Why multi-GPU does not work better?

kevinphy · July 22, 2015, 3:15pm

Hi, our project is recently updated to using multi-GPU, but we found the run-time of 4-GPU is worse than single-GPU. And run-time of 2-GPU is also worse than single-GPU. Part of the our code in the following shows the basic structure we designed for multi-GPU. This structure is similarly repeated everywhere, so we were wondering if there is something we missed or misunderstood.

//=======================================================================================
template< size_t term_ID, size_t power >
__global__ void interface_orm(
    int ndim, int GPU_offset, double* device_Re_valueS, double* Rule, DEVICERatioS* device_RatioS ) {
//=======================================================================================

  const int index = blockIdx.x * blockDim.x + threadIdx.x + GPU_offset;

  double xx[max_n_dim];

  for( int dim_Cindex = 0; dim_Cindex < ndim; ++dim_Cindex ) {
    double xx_shift = index * Rule[dim_Cindex]; 
    xx_shift = xx_shift - (int)xx_shift;

    const double upper = 1.0;
    const double lower = 0.0;
    xx[dim_Cindex] = lower + (upper-lower) * xx_shift;
  }//endfor

  device_Re_valueS[index-GPU_offset] = abs( func<term_ID>( xx, device_RatioS ) );

}//end interface_orm


//=======================================================================================
template< size_t term_ID, size_t power >
double orm_daC( const int& ndim, const int& in_index, GLOBAL* global ) {
//=======================================================================================
  #include "constants.inc"

  for( int GPU_Cindex = 0; GPU_Cindex < global->n_GPU; ++GPU_Cindex ) {
    checkCudaErrors( cudaSetDevice(GPU_Cindex) );
    //-------------------------------------------
    int GPU_offset = GPU_Cindex*n_T2/global->n_GPU;
    //-------------------------------------------
    interface_orm<term_ID, power>
      <<< n_block_T2/global->n_GPU, block_size, 0, global->GPUBagS[GPU_Cindex].stream >>>
      ( ndim, GPU_offset,
        global->GPUBagS[GPU_Cindex].device_Re_valueS,
        global->GPUBagS[GPU_Cindex].device_Rule_T2,
        global->GPUBagS[GPU_Cindex].device_RatioS );
    //-------------------------------------------
    checkCudaErrors( cudaMemcpyAsync(
        global->host_Re_valueS + GPU_offset,
        global->GPUBagS[GPU_Cindex].device_Re_valueS,
        (n_T2/global->n_GPU)*sizeof(double),
        cudaMemcpyDeviceToHost,
        global->GPUBagS[GPU_Cindex].stream
    ) );
    //-------------------------------------------
  }//endfor GPU_Cindex

  //-------------------------------------------
  checkCudaErrors( cudaDeviceSynchronize() ); // wait for synchronize
  //-------------------------------------------

  return min( 1.0, 1.0/(*std::max_element( global->host_Re_valueS, global->host_Re_valueS+n_T2 )) );

}//end orm_daC

The GPU card is K20 and CUDA6.5 is used.
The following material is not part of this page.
First-principles data

When 21H-SiC [P3m1] (+3% biaxial strain in the (0001) plane) is calculated with HSE06, the calculated smallest direct gap is 3.629 eV. In the lab, unstrained SiC (3C, F-43m) shows a smallest direct gap of 6.0 eV (298 K).
We ran HSE06@PBE on ordered Sn$_{0.5}$Ge$_{0.5}$Se$_{0.25}$Te$_{0.75}$ [Cm, No. 8] (+4.5% [010]/[001] shear strain) and found that its calculated smallest direct gap is 0.743 eV.
We ran RS-DDH on Ge$_{2}$S$_{3}$H$_{2}$ [R$\bar{3}$, No. 148] and found that its calculated smallest direct gap is 4.475 eV.
We ran N12 on Cu2BiAlSe4 [I-42m] and found that its calculated smallest direct gap is 0.803 eV.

Any thought or suggestion is appreciated. Thank you.

little_jimmy · July 23, 2015, 5:19am

when you compare kernel and memory transfer timelines for the 2 cases: single vs multi gpu, do you note something of significance?

in words, how have you distributed the work among the multiple gpus?
(are your memory accesses still coalesced?)

Robert_Crovella · July 24, 2015, 11:11pm

You may need to use one of the profilers to get some ideas.